▶ Source passage
# Mixture of Experts Meets Prompt-Based Continual Learning

This repository is the official implementation of `Mixture of Experts Meets Prompt-Based Continual Learning`.

Exploiting the power of pre-trained models, prompt-based approaches stand out compared to other continual learning solutions in effectively preventing catastrophic forgetting, even with very few learnable parameters and without the need for a memory buffer. While existing prompt-based continual learning methods excel in leveraging prompts for state-of-the-art performance, they often lack a theoretical explanation for the effectiveness of prompting. This paper conducts a theoretical analysis to unravel how prompts bestow such advantages in continual learning, thus offering a new perspective on prompt design. We first show that the attention block of pre-trained models like Vision Transformers inherently encodes a mixture of experts architecture, characterized by linear experts and quadratic gating score functions. This realization drives us to provide a novel view on prefix tuning, reframing it as the addition of new task-specific experts, thereby inspiring the design of a novel gating mechanism termed Non-linear Residual Gates (NoRGa). Through the incorporation of non-linear activation and residual connection, NoRGa enhances continual learning performance while preserving parameter efficiency. The effectiveness of NoRGa is substantiated both theoretically and empirically across diverse benchmarks and pretraining paradigms.

▶ Task to carry out
Using the text on prompt-based continual learning, answer these short questions.
1. What do existing prompt-based continual learning methods often lack?
2. What kind of gating score functions does the attention block's mixture of experts architecture have?
3. Which two things does NoRGa incorporate to enhance continual learning performance?

▶ Data extract
Relaxed surfaces of CdSb2 (I4122)

Miller indices refer to the conventional cell with roughly a = 8.7 Å, c = 5.2 Å. A slab's termination, or an adsorbate's site, needn't be the most stable one. Unless it was free, the lattice is the bulk crystal's, which may come from another functional.

A (100) slab (16 Cd and 32 Sb atoms), relaxed in r2SCAN+rVV10 with the first 24 atoms held:
48
Lattice="8.6541 0 0 0 10.0884 0 0 0 29.8952" pbc="T T F"
Sb 2.164 0.631 11.517
Sb 2.164 5.675 11.517
Cd 4.327 2.522 11.888
Cd 0 3.783 11.888
Cd 4.327 7.566 11.888
Cd 0 8.827 11.888
Sb 6.491 0.631 12.258
Sb 6.491 5.675 12.258
Sb 8.284 1.892 14.051
Sb 4.698 4.414 14.051
Sb 8.284 6.936 14.051
Sb 4.698 9.458 14.051
Sb 6.491 3.153 15.844
Sb 6.491 8.197 15.844
Cd 0 0 16.215
Cd 4.327 1.261 16.215
Cd 0 5.044 16.215
Cd 4.327 6.305 16.215
Sb 2.164 3.153 16.585
Sb 2.164 8.197 16.585
Sb 0.37 1.892 18.378
Sb 3.957 4.414 18.378
Sb 0.37 6.936 18.378
Sb 3.957 9.458 18.378
Sb 6.836 6.605 6.084
Cd 7.776 8.943 7.231
Sb 7.484 1.64 7.495
Cd 8.57 4.919 7.487
Cd 4.617 6.582 7.731
Sb 2.364 3.218 7.793
Sb 2.139 8.118 7.826
Cd 4.899 1.663 8.551
Sb 0.567 2.164 9.667
Sb 4.037 4.497 9.702
Sb 0.388 6.879 9.705
Sb 3.854 9.368 9.695
Sb 2.164 0.631 20.172
Sb 2.164 5.676 20.174
Cd 4.316 2.463 20.411
Cd 0.02 8.881 20.416
Cd 0.086 3.739 20.652
Sb 6.492 5.675 20.731
Cd 4.244 7.611 20.65
Sb 6.494 0.629 21.4
Sb 5.523 3.771 22.642
Sb 7.458 7.579 22.645
Sb 7.979 2.369 23.031
Sb 5.001 8.981 23.03

A (101) slab (16 Cd and 32 Sb atoms), relaxed in r2SCAN+rVV10:
48
Lattice="8.6541 0 0 0 10.0169 0 0 0 31.8118" pbc="T T F"
Sb 2.65 1.105 7.118
Sb 5.877 5.169 7.114
Sb 5.228 2.402 7.424
Cd 0.947 2.428 8.864
Cd 4.529 6.824 8.897
Sb 7.859 4.686 9.111
Sb 3.802 9.565 9.248
Cd 4.602 2.195 10.142
Cd 0.014 7.001 10.437
Sb 1.995 8.799 11.28
Sb 0.206 0.97 11.45
Sb 6.514 3.824 11.471
Sb 2.155 3.058 11.709
Sb 4.602 5.904 11.659
Sb 6.337 8.164 11.773
Cd 0.094 4.501 13.13
Cd 4.103 9.25 13.245
Sb 3.907 2.099 13.74
Sb 8.189 7.289 13.764
Cd 8.521 0.131 14.19
Cd 4.3 4.918 14.331
Sb 2.05 1.263 15.721
Sb 6.442 6.272 15.742
Sb 0.298 3.489 15.847
Sb 4.626 8.433 15.964
Sb 6.377 0.642 16.091
Sb 2.115 5.65 16.07
Cd 8.627 7.004 17.481
Cd 4.194 1.774 17.622
Sb 3.861 4.633 18.048
Sb 8.234 9.823 18.072
Cd 8.43 2.672 18.567
Cd 4.421 7.421 18.681
Sb 2.01 3.758 20.038
Sb 6.482 8.864 20.103
Sb 0.275 6.018 20.152
Sb 2.187 8.098 20.34
Sb 4.533 0.935 20.361
Sb 6.322 3.123 20.532
Cd 4.341 4.921 21.375
Cd 0.274 9.727 21.67
Sb 8.129 2.357 22.564
Sb 3.532 7.236 22.701
Cd 0.202 5.098 22.915
Cd 5.274 9.494 22.947
Sb 0.901 9.52 24.387
Sb 6.977 0.8 24.694
Sb 1.55 6.753 24.698

A (411) slab (12 Cd and 24 Sb atoms), relaxed in r2SCAN+rVV10 with the first 14 atoms held:
36
Lattice="9.7312 0 0 -0.0739 10.0166 0 0 0 26.8865" pbc="T T F"
Sb 9.058 2.817 11.371
Cd 0 0 11.461
Cd 8.714 5.636 11.945
Sb 2.561 4.395 12.589
Sb 2.194 8.761 12.755
Sb 7.389 9.083 13.004
Sb 5.136 5.328 13.309
Cd 5.809 2.511 13.398
Cd 4.792 8.147 13.883
Sb 8.37 6.906 14.527
Sb 8.077 1.255 14.693
Sb 3.541 1.578 14.941
Sb 1.214 7.839 15.247
Cd 1.887 5.022 15.336
Sb 8.384 1.21 8.097
Cd 7.744 4.656 8.494
Sb 0.421 3.382 8.746
Sb 3.043 0.31 8.776
Sb 0.344 9.147 8.794
Sb 5.123 4.033 9.122
Cd 3.97 8.12 10.165
Sb 6.454 1.867 10.498
Cd 2.885 2.272 10.733
Sb 6.028 6.215 10.754
Sb 1.563 6.534 11.004
Cd 0.981 0.685 15.993
Sb 4.369 9.339 16.443
Sb 4.058 3.764 16.703
Cd 6.779 3.271 16.823
Sb 9.39 4.153 17.011
Sb 6.96 0.349 17.157
Cd 8.453 8.026 17.303
Sb 0.582 1.891 18.511
Sb 8.983 6.035 19.134
Sb 3.212 2.768 19.212
Cd 1.823 5.154 19.408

▶ Solved exercise
1. A theoretical explanation for the effectiveness of prompting.
2. Quadratic gating score functions.
3. Non-linear activation and residual connection.